Friday, Nov. 21, 1969
Muscle and Mercy
CAMPUS COMMUNIQUE
While most student protesters focused on Moratorium demonstrations last week, some found energy for other causes. Officials responded with muscle, tempered with mercy. Items:
-- At Fordham University in The Bronx, 36 students barricaded themselves inside the administration building for seven hours to protest the school's failure to abolish ROTC. The students used lead pipes and buckets of hot water to repulse unarmed campus guards but fled when city police arrived. They left behind ransacked offices and a white bed sheet with the word revolution scrawled across it in red. Six students were arrested, and at least six campus guards were injured, one seriously.
-- At Michigan State University and the University of Notre Dame, students tried to mount demonstrations against General Electric recruiters to show solidarity with striking electrical workers. Both protests fizzled when only a handful of students (15 at Notre Dame, 13 at M.S.U.) turned out for the picket lines.

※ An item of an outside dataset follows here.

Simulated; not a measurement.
{"fragment": "C2", "formula": "C2", "face": "γ-TiAl(110)", "about": "Part of a network of reactions for the thermal atomic layer deposition of TiAl on itself. The slab was cut from the crystal at rev-vdW-DF2's lattice (a = 2.808, c = 4.064 Å), and is 8.4 Å thick, with its lowest 57% of atoms held and Al outermost. Its indices are those of the usual four-atom cell, whose a is √2 times that one. In rev-vdW-DF2 it had the lowest surface energy, by only 1 to 3%, of 8 endings of 5 low-index faces that aren't polar, each in its smallest cell, at chemical potentials midway between those of the film's equilibria with its two neighbouring solids. In rev-vdW-DF2's tests of this slab with Cl, CO and an adatom, a finer k-mesh than the energies' moved an energy of adsorption by up to 0.02 eV (1.3%), a wider cell (where the site was the same) by 0.02 eV (1.4%), and more held layers by 0.09 eV (6.0%), where the percentages are of those energies' mean size. The film is taken to be this form of the crystal, though it may grow in another, or be amorphous. The clean slab has no moment in rev-vdW-DF2, but r²SCAN+rVV10 has a magnetic state that is 5 meV an atom lower, which isn't used.", "method": "Plane-wave PAW DFT. rev-vdW-DF2 made the structures and vibrations, from starts that learned potentials proposed, and r²SCAN+rVV10, optB88-vdW and RPBE are single points on those structures. optB88-vdW is close kin to rev-vdW-DF2, so their agreement shows little, and RPBE has no dispersion, so it binds large fragments too weakly. A star marks what is adsorbed. Each fragment is alone in its cell on a clean face, where a film that grows is crowded and rough. Energies are electronic, with no zero-point energy unless they say so. The slab is Al48Ti36, with its lowest 48 atoms held, in a cell of 1.37 nm² by 22.5 Å, with a dipole correction. Its k-mesh is 2×2 shifted for structures and 3×3 for energies, which are extrapolated from a Gaussian smearing of 0.2 eV. Each energy had a search for lower electronic states. rev-vdW-DF2's also tested for a magnet, and the other methods have spin only where it found one. Free molecules and solids were relaxed in rev-vdW-DF2 too, in cells and meshes of their own, and each method has one cutoff for them and the slab. Atoms count as bonded within 1.22 times the sum of their covalent radii plus 0.1 Å, and hollows of different stacking aren't told apart.", "search": "The learned potential PET-MAD relaxed 40 starts, which were made by docking it at random sites. It then tried 16 changes to the lowest. Another learned potential relaxed 48 more starts. DFT relaxed 2 of the proposed structures.", "known_errors": ["Against 9 binding energies of H, O and small molecules on Ru, Rh and Ir, derived from measurements, the mean absolute error was 0.33 eV (29% of the mean size) in rev-vdW-DF2, 0.49 (43%) in r²SCAN+rVV10, 0.33 (29%) in optB88-vdW and 0.29 (25%) in RPBE. In rev-vdW-DF2, all of them were too strong. RPBE's error is mostly that of NH₃ and two alkanes, which it binds too weakly or not at all. In rev-vdW-DF2, 7 differences between them of over 0.2 eV (0.61 on average) were 25% off, and 100% had the right sign. So rev-vdW-DF2 missed our pass mark (0.2 eV and 25%, with differences under 50% off and 85% right in sign). Trends between faces are barely tested. No measured case had a halogen, a precursor or a large ligand, or was on Mo or a compound.", "No measured case had B, Si, P, a bare cluster or a C–C scission, and the error in an energy of formation grows with each atom.", "A random 75 early fragments were searched again, about three times as hard and from another seed. In rev-vdW-DF2 that found a state over 0.1 eV lower (3% of a mean formation energy) in 6 of them, by at most 0.8 eV. The larger ones among them had had about 50 to 65 starts on PET-MAD, where later ones have 112."], "formation_energy_eV": {"reaction": "2 CH4(g) → C2* + 4 H2(g)", "rev-vdW-DF2": 2.85, "r²SCAN+rVV10": 3.24, "optB88-vdW": 2.73, "RPBE": 3.59, "range": "0.86 eV, 28% of their mean size (0.51 eV without RPBE)", "signs": "agree"}, "formation_energy_per_atom_eV": {"rev-vdW-DF2": 1.43, "r²SCAN+rVV10": 1.62, "optB88-vdW": 1.37, "RPBE": 1.79}, "in_rev-vdW-DF2": {"bonded": "C to 1 Al and 2 Ti (×2)", "bonds_to_the_slab_Å": {"C1–Al(s)": [1.9], "C1–Ti(s)": [2.34, 2.34], "C2–Al(s)": [1.9], "C2–Ti(s)": [2.34, 2.34]}, "own_bonds_Å": {"C1–C2": 1.28}, "bader_charge_e": -2.21, "bader_charges_e": {"C1": -1.1, "C2": -1.1}, "work_function_eV": {"clean": 4.29, "with_it": 4.27}, "d_band_centre_of_the_bonded_atoms_when_clean_eV": 1.13, "largest_move_of_a_slab_atom_Å": 0.52, "wavenumbers_cm-1": "212 289 303 347 601 1712", "poses_and_their_eV_above_it_on_the_structures_mesh": [["C to 1 Al and 2 Ti (×2)", 0.0], ["C to 2 Al and 2 Ti; C to 2 Al and 1 Ti", 0.14]], "structure_Å": "C1 0.00 0.00 0.55; C2 1.28 0.01 0.55; Ti(s) 0.66 -1.35 -1.24; Ti(s) 0.63 1.36 -1.25; Al(s) -1.87 0.01 0.21; Al(s) 3.15 0.00 0.21"}, "run_times": ["a search for a fragment's poses with the learned potential PET-MAD (86 atoms): 253 s on 16 vCPUs (Intel Xeon).", "relaxations with a learned potential, and not DFT (86 atoms): 5 s on one shared H100.", "rev-vdW-DF2 relaxation of a slab, 3 runs (84 to 86 atoms): 24 to 62 s each on 16 vCPUs (AMD EPYC).", "rev-vdW-DF2 single point on a slab, with a search for lower electronic states, 3 runs (84 to 86 atoms): 16 to 269 s each on 16 vCPUs (AMD EPYC).", "r²SCAN+rVV10 single point on a slab, with a search for lower electronic states, 2 runs (84 to 86 atoms): 80 to 127 s each on 16 vCPUs (AMD EPYC).", "optB88-vdW single point on a slab, with a search for lower electronic states, 2 runs (84 to 86 atoms): 35 to 59 s each on 16 vCPUs (AMD EPYC).", "RPBE single point on a slab, with a search for lower electronic states, 2 runs (84 to 86 atoms): 23 to 35 s each on 16 vCPUs (AMD EPYC).", "rev-vdW-DF2 force constants of an adsorbate by finite differences in the DFT code (86 atoms): 177 s on 16 vCPUs (AMD EPYC)."]}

-- At the University of Texas, police used clubs and Mace to disperse a crowd of 1,000 students and nonstudents who had gathered at the campus Union to protest a new decision that makes the Chuck Wagon snack bar off-limits for nonstudents. The decision was made by the student-dominated Union board following charges by the Austin district attorney that the snack bar was a hotbed of dope pushing and prostitution. This time the police were called by a student: Steve Van, 21, president of the
Union board. Eight demonstrators were arrested.

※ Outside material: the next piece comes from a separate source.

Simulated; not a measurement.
{"material": "amorphous Si₁₆As₁₃Se₇₁", "family": "chalcogenide glasses", "design": {"Ge": 0, "As": 13, "Sb": 0, "Si": 16, "Ga": 0, "chalcogens": {"Se": 100}}, "nominal_atomic_percent": {"Si": 16, "As": 13, "Se": 71.0}, "method": "One small cell of this glass, which a learned potential quenched from the melt. r²SCAN-D3 in the DFT code relaxed the atoms without spin, in a cell whose volume the potential had set, and HSE06 was run on the result. A gap lies between a cell's highest filled and lowest empty levels at Γ. The gap without tail states leaves about four orbitals per hundred atoms out of each band. The formation energy is from the elements' crystals, with no correction. The quench is many orders of magnitude faster than any real melt's, and the glass has no hydrogen or pores, so a deposited film may be denser or lighter. This composition may crystallise or unmix when it is really melted. In tests r²SCAN-D3 lowered the potential's resting cells by 20 to 75 meV/atom, so the potential's structures are approximate.", "check_against_measurements": "None of these values has been checked against measurements.", "atoms_in_the_cell": {"As": 10, "Se": 55, "Si": 12}, "shows_crystalline_order": false, "formation_energy_ev_per_atom": -0.181, "r2scan_gap_ev": 1.258, "r2scan_gap_without_tail_states_ev": 1.969, "hse06_gap_ev": 1.845, "hse06_gap_without_tail_states_ev": 2.6, "relaxation": {"converged": true, "steps": 27, "energy_change_ev": -1.354, "largest_force_left_ev_per_angstrom": 0.041}, "structure_from_the_learned_potential": {"cubic_cell_side_angstrom": 13.521, "positions_angstrom": {"As": [[9.776, 12.928, 7.65], [1.695, 1.47, 7.777], [11.395, 10.527, 3.507], [5.481, 8.171, 7.068], [9.347, 3.728, 7.744], [2.627, 6.042, 7.491], [11.989, 3.332, 9.897], [8.472, 5.948, 2.44], [6.546, 13.121, 1.014], [9.27, 10.636, 10.389]], "Se": [[4.82, 3.581, 0.929], [0.393, 6.355, 6.581], [7.999, 10.373, 13.455], [9.282, 11.598, 2.926], [7.199, 1.172, 12.779], [7.304, 5.045, 7.477], [0.649, 8.207, 3.184], [2.732, 11.126, 3.642], [0.98, 1.353, 2.597], [10.634, 8.674, 2.144], [4.191, 7.981, 2.313], [0.769, 11.329, 10.495], [6.526, 1.024, 2.988], [7.23, 9.731, 11.336], [0.355, 10.155, 6.599], [4.734, 10.484, 6.696], [8.354, 2.632, 9.661], [2.883, 6.254, 12.701], [7.354, 8.241, 5.543], [10.756, 5.209, 9.034], [12.86, 7.777, 12.883], [12.951, 11.544, 1.956], [10.127, 10.655, 6.858], [9.817, 11.616, 12.563], [12.114, 8.464, 9.176], [3.922, 2.228, 11.133], [12.363, 5.343, 1.776], [1.168, 0.439, 13.026], [4.934, 10.679, 4.386], [8.785, 1.7, 2.9], [8.13, 12.464, 9.351], [11.292, 1.229, 1.024], [10.214, 2.029, 10.97], [1.986, 10.148, 0.081], [9.01, 4.162, 0.86], [6.511, 5.109, 3.632], [5.288, 4.143, 10.714], [4.167, 9.823, 12.637], [9.742, 5.52, 4.49], [2.374, 7.944, 8.992], [12.405, 12.233, 9.358], [1.952, 13.328, 10.873], [3.871, 2.621, 7.82], [5.002, 1.981, 5.883], [13.242, 4.218, 11.811], [2.012, 13.346, 6.016], [4.16, 13.453, 0.586], [9.714, 5.62, 12.629], [6.359, 6.732, 13.16], [8.094, 0.021, 6.008], [3.854, 7.062, 5.664], [12.349, 0.274, 12.649], [11.675, 0.312, 4.779], [3.617, 2.8, 4.161], [0.516, 2.925, 6.226]], "Si": [[1.701, 1.684, 4.743], [12.088, 10.411, 7.994], [9.489, 13.473, 4.208], [12.589, 7.613, 1.625], [4.847, 5.077, 12.729], [2.379, 9.36, 2.19], [7.689, 5.964, 5.422], [5.017, 1.762, 13.084], [0.431, 8.234, 7.838], [12.543, 0.159, 2.656], [4.364, 7.756, 0.058], [11.973, 5.653, 13.06]]}}, "structure_relaxed_by_dft": {"cubic_cell_side_angstrom": 13.521, "positions_angstrom": {"As": [[9.703, 12.881, 7.576], [1.457, 0.606, 7.681], [11.581, 10.765, 3.57], [5.641, 8.125, 6.985], [9.176, 3.439, 7.912], [2.794, 5.928, 7.281], [12.008, 3.128, 10.061], [8.654, 5.973, 2.499], [5.69, 12.898, 1.187], [9.361, 10.758, 10.447]], "Se": [[4.83, 3.78, 0.967], [0.6, 6.296, 6.322], [7.998, 10.55, 0.059], [9.347, 11.52, 2.969], [6.228, 0.65, 12.727], [7.552, 5.168, 7.533], [1.0, 8.537, 3.004], [3.297, 11.09, 3.489], [0.679, 2.172, 2.852], [10.993, 8.835, 2.269], [4.774, 8.021, 1.968], [0.473, 10.998, 10.671], [6.194, 0.996, 2.953], [7.457, 9.651, 11.447], [0.474, 10.177, 6.57], [5.133, 10.476, 6.638], [8.151, 2.979, 10.03], [2.811, 6.444, 12.672], [7.571, 8.155, 5.56], [10.927, 4.857, 8.852], [12.954, 7.95, 12.785], [13.132, 12.0, 2.073], [10.134, 10.583, 6.823], [10.008, 11.486, 12.689], [12.208, 8.299, 8.905], [2.96, 2.381, 11.66], [12.59, 5.544, 1.768], [1.071, 0.271, 12.99], [5.47, 10.883, 4.387], [8.442, 1.527, 2.579], [8.067, 12.465, 9.276], [11.526, 1.653, 0.799], [10.044, 1.853, 10.823], [2.31, 10.096, 0.007], [9.148, 4.281, 0.85], [6.778, 4.991, 3.674], [4.701, 3.784, 10.743], [4.388, 9.934, 12.348], [10.042, 5.651, 4.539], [2.497, 7.805, 8.834], [12.242, 12.045, 9.429], [1.848, 12.856, 10.975], [3.642, 1.611, 8.255], [4.731, 1.776, 6.217], [13.234, 4.334, 11.791], [1.938, 13.288, 5.495], [3.45, 0.338, 1.332], [9.816, 5.847, 12.747], [6.342, 6.599, 12.518], [8.044, 0.004, 5.94], [4.137, 6.954, 5.531], [12.21, 0.369, 12.498], [11.4, 0.758, 4.612], [3.444, 3.255, 4.872], [0.318, 2.567, 6.767]], "Si": [[1.551, 1.928, 4.941], [12.129, 10.334, 7.874], [9.322, 0.024, 4.034], [12.911, 7.801, 1.545], [4.641, 5.067, 12.61], [2.938, 9.331, 2.064], [7.965, 5.897, 5.411], [4.383, 1.836, 13.385], [0.601, 8.141, 7.644], [12.532, 0.592, 2.621], [4.543, 7.817, 13.211], [12.09, 5.821, 13.074]]}}, "run_times": ["a learned potential's quench at 0.5 K/ps in LAMMPS, 4 melts to a run, 4 runs (400 atoms): 6,030 to 7,204 s each on 4 vCPUs (AMD EPYC).", "a learned potential's quench of 6 small cells in LAMMPS (80 atoms): 224 s on 4 vCPUs (AMD EPYC).", "r²SCAN-D3 relaxation, 6 runs (77 to 80 atoms): 104 to 556 s each on 16 vCPUs (AMD EPYC, Intel Xeon).", "r²SCAN-D3 single point, 6 runs (77 to 80 atoms): 7 to 31 s each on 16 vCPUs (AMD EPYC, Intel Xeon).", "HSE06 single point, 6 runs (77 to 80 atoms): 24 to 94 s each on 16 vCPUs (AMD EPYC, Intel Xeon)."]}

-- At Yale University, 47 students suspended for occupying the personnel office were reinstated on disciplinary probation for the rest of the year. The building seizure was the first in Yale's recent history; intended to make officials retract the firing of a black woman cafeteria employee, it worked. Said Dean John Wilkinson, head of the undergraduate discipline committee, explaining the students' reinstatement: "This time, and this time only, we decided to show mercy."